▸ **To do**:
1. In the Django ORM thread below, list the queryset method calls that the answer breaks apart and explains one at a time.
2. In the Django ORM thread below, what did JudoWill change the values() call to in the final comment?

I'm looking for a query in django's ORM which will return the tags in which two users agree on the annotation of same tag. It would be helpful if I could supply a list of users to limit my query (if someone only believes User1 and User2 and wants to find the sample/tag pairs that only they agree on.)

+1  A: 

I think I understood what you need. This one made me think, thanks! :-)

I believe the equivalent SQL query would be something like:

select t.name, s.name, count(user_id) count_of_users
  from yourapp_annot a, yourapp_tag t, yourapp_sample s 
 where a.tag_id = t.id 
   and s.id = a.sample_id
group by t.name, s.name
having count_of_users > 1

While I try hard not to think in SQL when I'm coming up with django model navigation (it tends to get in the way); when it comes to aggregation queries it always helps me to visualize what the SQL would be.

In django we now have aggregations.

Here is what I came up with:

models.Annot.objects.select_related().values(
  'tag__name','sample__name').annotate(
  count_of_users=Count('user__id')).filter(count_of_users__gt=1)

The result set will contain the tag, the sample, and the count of users that tagged said sample with said tag.

Breaking it apart for the folks that are not used to django aggregation:

models.Annot.objects.select_related()

  • select_related() is forcing all tables related to Annot to be retrieved in the same query
  • This is what will allow me to specify tag__name and sample__name in the values() call

values('tag__name','sample__name')

  • values() is limiting the fields to retrieve to tag.name and sample.name
  • This makes sure that my aggregation on count of clients will group by just these fields

annotate(count_of_users=Count('user__id'))

  • annotate() adds an aggregation as an extra field to a query

filter(count_of_users__gt=1)

  • And finally I filter on the aggregate count.

If you want to add an additional filter on what users should be taken into account, you need to do this:

models.Annot.objects.filter(user=[... list of users...]).select_related().values(
  'tag__name','sample__name').annotate(
  count_of_users=Count('user__id')).filter(count_of_users__gt=1)

I think that is it.


One thing... Notice that I used tag__name and sample__name in the query above. But your models do not specify that tag names and sample names are unique.

Should they be unique? Add a unique=True to the field definitions in the models.

Shouldn't they be unique? You need to replace tag__name and sample__name with tag__id and sample__id in the query above.

celopes
looks great ... with a great explanation, checking it now
JudoWill
works perfectly, couldn't have asked for anything better!
JudoWill
Happy it helped. Check my edit about uniqueness, please.
celopes
actually I changed it to:.values('tag','sample')which is equivalent to 'tag__id' and 'sample__id'
JudoWill

▸ **Extracted information**:
Relaxed surfaces of SCaV7Sc7O32 (I222)

Miller indices refer to the conventional cell with roughly a = 9.7 Å, b = 9.6 Å, c = 12.2 Å. A slab's termination, or an adsorbate's site, needn't be the most stable one. Unless it was free, the lattice is the bulk crystal's, which may come from another functional.

A (110) slab (2 Ca, 64 O, 2 S, 14 Sc and 14 V atoms), relaxed in r2SCAN with the first 40 atoms held:
96
Lattice="9.1429 0 0 -1.0234 9.0855 0 0 0 27.9654" pbc="T T F"
V 4.6 0.029 12.282
V 1.013 1.21 12.27
O 8.459 1.276 12.263
O 4.329 1.719 12.273
Sc 6.603 2.27 12.282
Sc 3.089 3.453 12.291
O 5.409 4.002 12.3
O 1.157 4.371 12.277
V 8.606 4.511 12.282
O 3.469 5.624 12.307
V 5.152 5.681 12.293
O 8.277 6.178 12.287
Ca 1.52 6.812 12.282
Sc 7.149 7.995 12.272
O 0.121 8.616 12.256
O 5.287 9.034 12.291
O 1.744 1.923 13.628
O 7.893 3.7 13.611
O 5.859 6.581 13.593
O 2.89 8.354 13.638
O 6.258 1.913 14.327
O 3.337 3.716 14.391
O 1.263 6.489 14.527
O 7.509 8.41 14.524
V 5.542 1.103 15.637
S 0 0 15.69
O 3.813 1.118 15.709
O 8.88 1.457 15.684
Sc 2.063 2.308 15.69
Sc 7.567 3.366 15.69
O 0.684 3.914 15.672
V 4.06 4.543 15.69
O 5.76 4.495 15.679
V 0.476 5.631 15.744
O 7.927 5.776 15.673
O 3.822 6.227 15.702
Sc 6.057 6.777 15.69
Sc 2.498 7.896 15.691
O 4.852 8.524 15.708
O 0.453 8.988 15.697
O 1.306 6.588 7.524
O 6.423 2.036 7.632
O 7.345 8.209 7.639
O 3.454 3.866 7.707
O 7.846 5.582 8.637
V 0.482 5.668 8.646
V 5.584 1.111 8.747
O 3.884 1.281 8.684
O 0.811 3.977 8.653
O 4.687 8.435 8.656
V 0.017 0.003 8.8
O 1.748 0.002 8.759
O -0.193 1.717 8.79
S 4.057 4.539 8.844
O 5.547 4.467 8.875
O 3.828 6.015 8.86
Sc 2.046 2.29 8.997
Sc 7.527 3.307 8.986
Sc 6.195 6.926 9.001
Sc 2.438 7.831 8.983
O 3.459 3.876 10.05
O 1.147 6.462 10.002
O 6.282 1.85 10.139
O 7.416 8.292 10.157
O 7.865 3.688 10.948
O 2.874 8.328 10.916
O 1.848 2.036 10.963
O 5.816 6.531 10.952
O 7.507 8.405 16.843
O 6.294 1.979 16.855
O 3.321 3.717 16.966
O 1.208 6.426 17.034
O 1.659 1.95 17.721
O 8.016 3.81 17.695
O 5.938 6.482 17.727
O 2.735 8.292 17.691
Sc 2.998 3.282 19.022
O 3.458 6.047 19.045
Sc 1.53 6.851 19.042
Sc 7.086 7.916 19.02
V 1.023 1.124 19.132
O 4.237 1.613 19.125
V -0.431 4.559 19.108
V 5.109 5.765 19.129
O 0.255 8.519 19.121
O 5.193 8.903 19.095
V 3.48 9.003 19.093
Ca 6.57 2.302 19.15
O 1.33 4.597 19.223
O -0.677 6.273 19.171
O 8.467 1.007 19.283
O 5.042 4.049 19.309
O 1.806 2.037 20.289
O 7.982 3.788 20.341
O 5.966 6.619 20.286
O 2.666 8.195 20.301

Relaxed crystal structures

InSbTe3 (P21/m), relaxed in r2SCAN+rVV10:
{"group": "P2_1/m", "cell": {"a": 7.332, "b": 4.271, "c": 10.517, "beta": 102.26}, "sites": [["In", "2e", 0.6431, 0.25, 0.1863], ["Sb", "2e", 0.8482, 0.25, 0.8046], ["Te", "2e", 0.2603, 0.25, -0.0042], ["Te", "2e", 0.0296, 0.25, 0.3515], ["Te", "2e", 0.4674, 0.25, 0.6544]]}

Ba2GeSb4S10 (P42/mbc), relaxed in r2SCAN+rVV10:
{"group": "P4_2/mbc", "cell": {"a": 11.393, "c": 13.569}, "sites": [["Ba", "8g", 0.2334, 0.7334, 0.25], ["Ge", "4b", 0, 0, 0.25], ["Sb", "8h", 0.039, 0.845, 0], ["Sb", "8h", 0.1309, 0.4126, 0], ["S", "8h", 0.2306, 0.7437, 0], ["S", "16i", 0.0192, 0.1531, 0.3492], ["S", "16i", 0.021, 0.3185, 0.1335]]}

Sb2TeSe2 (R3m), relaxed in r2SCAN+rVV10:
{"group": "R3m", "cell": {"a": 4.116, "c": 29.679}, "sites": [["Sb", "3a", 0, 0, 0], ["Sb", "3a", 0, 0, 0.2097], ["Te", "3a", 0, 0, 0.3928], ["Se", "3a", 0, 0, 0.6041], ["Se", "3a", 0, 0, 0.8258]]}

Relaxed structures: HfO2

One point defect at a time was put into a sheet of HfO2: O vacancy; Hf vacancy. The perfect cell has 36 atoms. Its lattice was held, and the atoms relaxed.

A sheet of HfO2, relaxed in PBE (GPAW):
36
Lattice="9.7616 -5.6359 0 0 11.2717 0 0 0 15.3926" pbc="T T F"
O 8.135 -4.697 6.724
O 3.254 -1.879 6.724
O 6.508 -1.879 6.724
O 1.627 0.939 6.724
O 4.881 0.939 6.724
O 8.135 0.939 6.724
O 0 3.757 6.724
O 3.254 3.757 6.724
O 6.508 3.757 6.724
O 1.627 6.575 6.724
O 4.881 6.575 6.724
O 0 9.393 6.724
Hf 4.881 -2.818 7.696
Hf 8.135 -2.818 7.696
Hf 0 0 7.696
Hf 3.254 0 7.696
Hf 6.508 0 7.696
Hf 1.627 2.818 7.696
Hf 4.881 2.818 7.696
Hf 8.135 2.818 7.696
Hf 0 5.636 7.696
Hf 3.254 5.636 7.696
Hf 6.508 5.636 7.696
Hf 1.627 8.454 7.696
O 6.508 -3.757 8.668
O 1.627 -0.939 8.668
O 4.881 -0.939 8.668
O 8.135 -0.939 8.668
O 0 1.879 8.668
O 3.254 1.879 8.668
O 6.508 1.879 8.668
O 1.627 4.697 8.668
O 4.881 4.697 8.668
O 8.135 4.697 8.668
O 0 7.514 8.668
O 3.254 7.514 8.668

A neutral O vacancy in a sheet of HfO2, 36-atom cell, relaxed in PBE (GPAW):
35
Lattice="9.7616 -5.6359 0 0 11.2717 0 0 0 15.3926" pbc="T T F"
O 3.263 -1.857 6.728
O 6.507 -1.878 6.708
O 4.867 0.921 6.728
O 8.135 0.939 6.724
O 0.023 3.754 6.728
O 3.231 3.754 6.728
O 6.508 3.758 6.708
O 9.753 3.778 6.728
O 1.627 6.574 6.708
O 4.881 6.575 6.724
O 8.149 6.557 6.728
Hf 4.885 -2.818 7.698
Hf 8.137 -2.819 7.651
Hf 3.259 -0.003 7.747
Hf 6.51 -0.004 7.698
Hf 1.627 2.824 7.747
Hf 4.878 2.817 7.651
Hf 8.13 2.818 7.698
Hf 0.002 5.64 7.698
Hf 3.252 5.64 7.698
Hf 6.505 5.632 7.698
Hf 9.757 5.633 7.747
Hf 1.627 8.457 7.651
O 6.519 -3.757 8.654
O 4.908 -0.955 8.694
O 1.627 -0.939 8.667
O 8.14 -0.95 8.654
O 0 1.879 8.667
O 3.254 1.879 8.667
O 6.496 1.879 8.654
O 1.627 4.728 8.694
O 4.876 4.686 8.654
O 8.108 4.681 8.694
O 0.006 7.524 8.654
O 3.248 7.524 8.654

A neutral Hf vacancy in a sheet of HfO2, 36-atom cell, spin-polarized, relaxed in PBE (GPAW):
35
Lattice="9.7616 -5.6359 0 0 11.2717 0 0 0 15.3926" pbc="T T F"
O 7.969 -4.601 6.641
O 1.793 1.035 6.641
O 0 9.202 6.641
O 3.264 -1.884 6.706
O 6.5 -1.874 6.727
O 4.889 0.943 6.727
O 8.134 0.93 6.727
O 0 3.768 6.706
O 3.261 3.762 6.727
O 6.498 3.752 6.706
O 1.627 6.566 6.727
O 4.873 6.579 6.727
Hf 8.155 -2.853 7.696
Hf 4.881 -2.818 7.696
Hf 3.214 0 7.696
Hf 6.508 0 7.696
Hf 1.607 2.783 7.696
Hf 4.881 2.818 7.696
Hf 8.155 2.853 7.696
Hf 0 5.636 7.696
Hf 3.254 5.636 7.696
Hf 6.548 5.636 7.696
Hf 1.607 8.489 7.696
O 6.498 -3.752 8.687
O 4.889 -0.943 8.665
O 8.134 -0.93 8.665
O 3.264 1.884 8.687
O 6.5 1.874 8.665
O 1.627 4.705 8.665
O 4.873 4.693 8.665
O 0 7.503 8.687
O 3.261 7.51 8.665
O 1.793 -1.035 8.752
O 0 2.07 8.752
O 7.969 4.601 8.752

▸ **Task-by-task outputs**:
1.
select_related()
values('tag__name','sample__name')
annotate(count_of_users=Count('user__id'))
filter(count_of_users__gt=1)

2. .values('tag','sample'), which is equivalent to 'tag__id' and 'sample__id'.